Are you assuming the same engine? If not, then that also makes a difference. A larger engine might use more fuel for the same work.
 
  • #4
Vagn said:
You've not taken into account that you have to do work against friction to maintain a constant speed. Friction is proportional to the normal reaction force, which weight does have an impact on.
Wouldn't that be (for most modern vehicles) very very very very slight...as a portion of the total extra work being done? I thought of this, which was why I used the word "roughly". I don't think increased friction due to increased weight will matter much. If that's not right...correct me.
 
  • #5
A.T. said:
Are you assuming the same engine? If not, then that also makes a difference. A larger engine might use more fuel for the same work.

well, I wanted to leave the concept of the engine out for now...so I guess let's assume identical engines.
 
  • #6
Mass certainly counts, as you say, and less on the flat or at constant speed.
The aerodynamics count a lot but it's mainly the shape and cross section, rather than the volume.
Also, you have those great knobbly tyres, in which the treads flex every time they 'claw' against the road, producing a lot of heat. It's this thermal problem which accounts for the reduced maximum recommended speed for off-road tyres (it's stamped on the side of all tyres aamof). Racing cars use slicks when the road's dry, to reduce this drag of tyre on road.

The fact that the Engine is bigger (probably) doesn't help because a heavy right foot can suddenly cause the engine to gobble up a lot of fuel even if you aren't trying to accelerate. Cruise control is quite brainless and will try to maintain your speed up a gentle slope and then hold you back down the other side, when an 'intelligent' driver will make use of downhill stretches. In a heavy vehicle, this will be more significant. Driving without cruise control in the US could annoy other users, though!
 
  • #7
A quick google search will show you that an SUV can be almost twice as heavy as a 4-door sedan. That is far from "very very very very" slight amounts of extra friction.
 
  • #8
Pengwuino said:
A quick google search will show you that an SUV can be almost twice as heavy as a 4-door sedan. That is far from "very very very very" slight amounts of extra friction.
★ ★ ★
• **What to do**: Which usernames come right before the word "said:" in the forum thread on vehicle fuel use? List them all in order of appearance.

• **Provided material**:
★ ★ ★
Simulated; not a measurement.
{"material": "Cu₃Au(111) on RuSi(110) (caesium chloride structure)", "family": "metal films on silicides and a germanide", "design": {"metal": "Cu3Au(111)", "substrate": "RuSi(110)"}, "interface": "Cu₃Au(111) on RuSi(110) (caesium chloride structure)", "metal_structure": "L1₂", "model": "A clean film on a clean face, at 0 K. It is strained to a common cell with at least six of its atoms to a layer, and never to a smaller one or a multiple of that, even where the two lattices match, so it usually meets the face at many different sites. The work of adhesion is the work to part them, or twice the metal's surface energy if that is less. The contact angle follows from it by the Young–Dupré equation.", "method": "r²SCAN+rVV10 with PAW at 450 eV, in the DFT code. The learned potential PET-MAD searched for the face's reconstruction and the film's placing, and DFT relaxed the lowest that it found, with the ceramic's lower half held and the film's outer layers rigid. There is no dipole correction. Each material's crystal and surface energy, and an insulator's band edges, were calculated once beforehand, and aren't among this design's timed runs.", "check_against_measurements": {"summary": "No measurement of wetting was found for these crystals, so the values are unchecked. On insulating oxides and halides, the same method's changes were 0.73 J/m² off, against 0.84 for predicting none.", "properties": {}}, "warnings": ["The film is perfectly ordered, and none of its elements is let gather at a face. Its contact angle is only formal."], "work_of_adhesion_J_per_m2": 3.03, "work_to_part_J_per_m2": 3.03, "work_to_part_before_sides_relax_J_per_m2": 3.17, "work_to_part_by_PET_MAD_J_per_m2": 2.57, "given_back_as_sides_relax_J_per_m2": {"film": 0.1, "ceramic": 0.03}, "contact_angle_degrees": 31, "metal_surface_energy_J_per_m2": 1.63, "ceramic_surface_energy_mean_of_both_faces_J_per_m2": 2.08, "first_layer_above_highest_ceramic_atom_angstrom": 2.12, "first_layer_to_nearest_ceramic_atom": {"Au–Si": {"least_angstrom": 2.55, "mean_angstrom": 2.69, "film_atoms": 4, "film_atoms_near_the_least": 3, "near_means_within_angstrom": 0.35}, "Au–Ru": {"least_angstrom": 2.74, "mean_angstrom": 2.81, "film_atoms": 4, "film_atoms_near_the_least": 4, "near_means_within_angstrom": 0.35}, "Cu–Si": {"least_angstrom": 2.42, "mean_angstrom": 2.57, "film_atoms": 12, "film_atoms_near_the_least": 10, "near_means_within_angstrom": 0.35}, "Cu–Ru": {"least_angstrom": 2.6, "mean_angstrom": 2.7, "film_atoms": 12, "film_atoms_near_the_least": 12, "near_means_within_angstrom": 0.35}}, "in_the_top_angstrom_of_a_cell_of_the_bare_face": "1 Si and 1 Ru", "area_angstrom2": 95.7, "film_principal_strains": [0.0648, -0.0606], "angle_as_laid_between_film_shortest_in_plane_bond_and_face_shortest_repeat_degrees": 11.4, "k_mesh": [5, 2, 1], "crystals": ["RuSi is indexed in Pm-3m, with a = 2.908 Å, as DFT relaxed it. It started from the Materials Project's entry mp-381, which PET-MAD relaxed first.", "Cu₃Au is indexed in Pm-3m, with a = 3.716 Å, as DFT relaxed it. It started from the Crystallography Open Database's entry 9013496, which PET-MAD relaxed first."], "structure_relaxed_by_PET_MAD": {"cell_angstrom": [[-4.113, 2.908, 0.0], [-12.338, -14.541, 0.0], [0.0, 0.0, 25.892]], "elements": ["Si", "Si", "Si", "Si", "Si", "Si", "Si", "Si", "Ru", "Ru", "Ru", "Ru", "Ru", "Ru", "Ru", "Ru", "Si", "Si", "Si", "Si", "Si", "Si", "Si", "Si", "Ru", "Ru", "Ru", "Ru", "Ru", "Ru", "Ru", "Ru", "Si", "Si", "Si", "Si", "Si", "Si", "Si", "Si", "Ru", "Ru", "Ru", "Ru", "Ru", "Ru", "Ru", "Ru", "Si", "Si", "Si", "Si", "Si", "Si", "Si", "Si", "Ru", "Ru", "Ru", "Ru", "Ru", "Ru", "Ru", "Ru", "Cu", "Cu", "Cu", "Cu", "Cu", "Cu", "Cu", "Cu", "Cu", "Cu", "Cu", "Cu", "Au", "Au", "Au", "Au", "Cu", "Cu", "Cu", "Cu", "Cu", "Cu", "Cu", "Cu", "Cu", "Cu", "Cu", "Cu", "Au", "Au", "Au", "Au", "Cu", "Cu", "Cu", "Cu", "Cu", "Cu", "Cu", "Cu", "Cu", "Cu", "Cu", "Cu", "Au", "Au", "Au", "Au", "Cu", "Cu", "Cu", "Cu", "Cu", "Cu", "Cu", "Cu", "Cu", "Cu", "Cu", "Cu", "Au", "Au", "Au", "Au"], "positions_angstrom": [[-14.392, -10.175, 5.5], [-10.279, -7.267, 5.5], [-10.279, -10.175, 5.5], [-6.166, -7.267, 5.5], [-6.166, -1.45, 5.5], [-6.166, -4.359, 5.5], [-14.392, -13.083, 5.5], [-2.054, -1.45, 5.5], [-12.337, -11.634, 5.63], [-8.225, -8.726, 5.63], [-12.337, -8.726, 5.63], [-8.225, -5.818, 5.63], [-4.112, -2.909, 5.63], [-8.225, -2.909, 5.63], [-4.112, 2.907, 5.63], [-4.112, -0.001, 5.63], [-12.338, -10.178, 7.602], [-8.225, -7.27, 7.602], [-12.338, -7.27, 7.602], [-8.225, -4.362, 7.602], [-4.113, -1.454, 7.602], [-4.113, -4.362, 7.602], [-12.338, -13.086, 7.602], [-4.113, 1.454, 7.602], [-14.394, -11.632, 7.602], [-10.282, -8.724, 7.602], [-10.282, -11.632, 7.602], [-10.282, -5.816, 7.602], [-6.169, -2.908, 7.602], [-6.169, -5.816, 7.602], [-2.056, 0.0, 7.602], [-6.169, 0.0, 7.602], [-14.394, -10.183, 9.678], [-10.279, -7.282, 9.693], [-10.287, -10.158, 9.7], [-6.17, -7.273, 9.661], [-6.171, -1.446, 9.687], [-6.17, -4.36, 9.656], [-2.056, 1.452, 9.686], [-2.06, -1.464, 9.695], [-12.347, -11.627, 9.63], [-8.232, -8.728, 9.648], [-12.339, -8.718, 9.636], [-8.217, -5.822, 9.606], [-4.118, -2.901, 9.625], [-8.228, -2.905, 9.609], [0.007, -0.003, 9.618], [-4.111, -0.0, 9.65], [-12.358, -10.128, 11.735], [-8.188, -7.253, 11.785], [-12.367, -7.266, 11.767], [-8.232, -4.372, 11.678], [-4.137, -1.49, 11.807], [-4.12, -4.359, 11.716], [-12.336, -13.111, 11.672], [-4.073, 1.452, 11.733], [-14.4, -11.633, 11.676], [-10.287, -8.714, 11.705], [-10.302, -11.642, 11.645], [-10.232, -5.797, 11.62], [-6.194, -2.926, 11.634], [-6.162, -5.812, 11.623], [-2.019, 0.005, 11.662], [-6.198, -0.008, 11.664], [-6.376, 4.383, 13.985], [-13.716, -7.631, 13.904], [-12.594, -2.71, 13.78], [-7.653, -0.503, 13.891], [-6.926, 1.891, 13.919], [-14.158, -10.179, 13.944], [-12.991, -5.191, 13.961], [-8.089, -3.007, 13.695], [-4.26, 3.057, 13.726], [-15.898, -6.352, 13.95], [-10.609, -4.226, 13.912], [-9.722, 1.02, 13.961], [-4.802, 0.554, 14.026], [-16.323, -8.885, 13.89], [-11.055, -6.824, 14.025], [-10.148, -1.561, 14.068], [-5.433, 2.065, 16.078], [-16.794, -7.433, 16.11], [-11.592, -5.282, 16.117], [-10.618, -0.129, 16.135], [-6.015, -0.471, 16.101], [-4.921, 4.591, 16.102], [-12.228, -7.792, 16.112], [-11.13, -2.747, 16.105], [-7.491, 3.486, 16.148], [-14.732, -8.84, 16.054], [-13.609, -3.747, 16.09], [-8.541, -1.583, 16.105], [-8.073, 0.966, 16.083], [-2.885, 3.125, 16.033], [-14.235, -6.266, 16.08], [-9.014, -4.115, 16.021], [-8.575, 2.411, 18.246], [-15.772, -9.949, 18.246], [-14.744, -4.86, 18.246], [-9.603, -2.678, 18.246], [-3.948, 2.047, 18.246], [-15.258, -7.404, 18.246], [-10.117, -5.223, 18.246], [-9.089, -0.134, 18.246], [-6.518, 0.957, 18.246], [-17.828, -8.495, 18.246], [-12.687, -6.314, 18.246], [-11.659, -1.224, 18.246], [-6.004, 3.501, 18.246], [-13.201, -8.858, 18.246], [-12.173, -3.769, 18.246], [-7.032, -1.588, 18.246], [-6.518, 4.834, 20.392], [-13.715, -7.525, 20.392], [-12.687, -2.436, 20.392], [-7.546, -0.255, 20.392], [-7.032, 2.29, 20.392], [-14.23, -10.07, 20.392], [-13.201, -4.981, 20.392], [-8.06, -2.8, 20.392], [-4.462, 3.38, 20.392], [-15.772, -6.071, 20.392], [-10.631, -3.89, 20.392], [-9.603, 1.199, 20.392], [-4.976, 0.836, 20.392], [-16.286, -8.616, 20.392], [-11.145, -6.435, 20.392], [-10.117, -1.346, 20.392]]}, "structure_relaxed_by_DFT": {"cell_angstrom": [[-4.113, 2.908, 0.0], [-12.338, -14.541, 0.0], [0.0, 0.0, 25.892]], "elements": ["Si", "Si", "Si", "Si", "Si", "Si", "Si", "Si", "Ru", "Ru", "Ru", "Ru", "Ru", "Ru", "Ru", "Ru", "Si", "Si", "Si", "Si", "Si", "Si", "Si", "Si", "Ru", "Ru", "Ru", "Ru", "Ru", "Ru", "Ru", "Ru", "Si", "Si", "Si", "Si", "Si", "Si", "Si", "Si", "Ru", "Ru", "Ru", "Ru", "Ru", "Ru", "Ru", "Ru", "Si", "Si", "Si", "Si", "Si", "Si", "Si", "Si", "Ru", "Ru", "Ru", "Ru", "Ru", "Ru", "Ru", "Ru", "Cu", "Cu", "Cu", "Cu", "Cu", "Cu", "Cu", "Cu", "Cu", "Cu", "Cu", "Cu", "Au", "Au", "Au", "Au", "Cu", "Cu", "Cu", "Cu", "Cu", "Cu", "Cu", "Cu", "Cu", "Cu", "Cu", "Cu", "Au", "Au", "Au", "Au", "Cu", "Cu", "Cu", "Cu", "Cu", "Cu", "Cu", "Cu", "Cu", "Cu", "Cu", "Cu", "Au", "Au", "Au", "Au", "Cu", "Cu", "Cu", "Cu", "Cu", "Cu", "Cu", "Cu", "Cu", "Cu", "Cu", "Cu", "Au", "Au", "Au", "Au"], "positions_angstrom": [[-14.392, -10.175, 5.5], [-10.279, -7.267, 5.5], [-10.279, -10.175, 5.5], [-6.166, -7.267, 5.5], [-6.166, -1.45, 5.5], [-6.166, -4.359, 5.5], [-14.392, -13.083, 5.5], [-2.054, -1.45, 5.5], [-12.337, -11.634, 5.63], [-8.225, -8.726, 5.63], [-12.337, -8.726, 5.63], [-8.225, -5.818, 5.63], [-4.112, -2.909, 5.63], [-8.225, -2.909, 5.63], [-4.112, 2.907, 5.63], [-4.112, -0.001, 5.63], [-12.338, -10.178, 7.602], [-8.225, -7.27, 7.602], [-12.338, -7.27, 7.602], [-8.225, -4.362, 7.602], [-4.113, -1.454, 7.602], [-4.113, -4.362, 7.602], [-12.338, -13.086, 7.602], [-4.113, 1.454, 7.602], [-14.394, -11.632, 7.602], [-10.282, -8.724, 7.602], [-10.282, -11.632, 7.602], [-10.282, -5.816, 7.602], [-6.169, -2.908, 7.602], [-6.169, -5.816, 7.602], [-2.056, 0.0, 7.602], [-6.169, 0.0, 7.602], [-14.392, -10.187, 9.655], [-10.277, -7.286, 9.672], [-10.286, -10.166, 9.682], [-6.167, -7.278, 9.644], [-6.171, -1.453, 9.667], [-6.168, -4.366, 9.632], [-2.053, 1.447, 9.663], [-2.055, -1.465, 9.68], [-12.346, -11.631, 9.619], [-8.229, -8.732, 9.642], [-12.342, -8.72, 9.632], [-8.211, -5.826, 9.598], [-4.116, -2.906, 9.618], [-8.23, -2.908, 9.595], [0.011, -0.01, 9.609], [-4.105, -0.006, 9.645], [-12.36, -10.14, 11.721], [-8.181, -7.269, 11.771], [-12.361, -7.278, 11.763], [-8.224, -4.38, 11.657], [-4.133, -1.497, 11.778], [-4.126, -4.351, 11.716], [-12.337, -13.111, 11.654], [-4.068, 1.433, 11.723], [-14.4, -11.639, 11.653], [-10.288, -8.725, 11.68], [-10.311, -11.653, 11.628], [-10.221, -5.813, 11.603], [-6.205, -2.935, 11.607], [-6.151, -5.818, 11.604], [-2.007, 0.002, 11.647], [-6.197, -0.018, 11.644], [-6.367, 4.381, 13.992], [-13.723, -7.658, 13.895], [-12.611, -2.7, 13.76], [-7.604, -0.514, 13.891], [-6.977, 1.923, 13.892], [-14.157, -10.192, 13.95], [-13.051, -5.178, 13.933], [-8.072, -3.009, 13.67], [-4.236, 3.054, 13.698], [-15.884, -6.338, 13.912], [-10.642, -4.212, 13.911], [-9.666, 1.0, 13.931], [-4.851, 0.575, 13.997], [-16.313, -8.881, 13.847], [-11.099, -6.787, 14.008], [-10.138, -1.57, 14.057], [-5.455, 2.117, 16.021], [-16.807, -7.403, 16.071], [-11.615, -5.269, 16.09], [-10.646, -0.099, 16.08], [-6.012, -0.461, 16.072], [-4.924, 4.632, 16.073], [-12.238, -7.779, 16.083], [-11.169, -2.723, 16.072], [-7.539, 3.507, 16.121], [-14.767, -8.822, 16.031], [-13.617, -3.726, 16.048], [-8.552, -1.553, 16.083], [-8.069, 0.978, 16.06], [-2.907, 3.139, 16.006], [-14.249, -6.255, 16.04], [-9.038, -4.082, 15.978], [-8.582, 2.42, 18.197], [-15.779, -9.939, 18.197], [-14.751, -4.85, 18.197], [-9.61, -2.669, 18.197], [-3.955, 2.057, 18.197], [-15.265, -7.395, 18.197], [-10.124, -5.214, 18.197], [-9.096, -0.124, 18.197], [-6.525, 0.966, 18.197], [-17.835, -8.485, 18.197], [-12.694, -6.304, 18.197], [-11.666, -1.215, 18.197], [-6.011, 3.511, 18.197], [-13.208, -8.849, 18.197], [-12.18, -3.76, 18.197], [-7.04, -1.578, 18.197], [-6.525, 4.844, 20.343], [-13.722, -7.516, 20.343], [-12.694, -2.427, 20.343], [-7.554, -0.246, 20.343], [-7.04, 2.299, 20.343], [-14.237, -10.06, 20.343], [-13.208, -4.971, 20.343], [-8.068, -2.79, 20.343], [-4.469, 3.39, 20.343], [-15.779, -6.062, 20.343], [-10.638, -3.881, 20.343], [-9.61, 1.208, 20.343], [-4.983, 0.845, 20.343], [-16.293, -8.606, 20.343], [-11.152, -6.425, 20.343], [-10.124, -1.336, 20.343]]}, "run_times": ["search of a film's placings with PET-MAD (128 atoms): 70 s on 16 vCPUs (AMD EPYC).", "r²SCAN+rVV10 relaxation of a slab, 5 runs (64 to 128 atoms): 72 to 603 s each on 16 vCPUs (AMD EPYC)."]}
★ ★ ★
• **Solution to this exercise**:
Vagn
A.T.
Pengwuino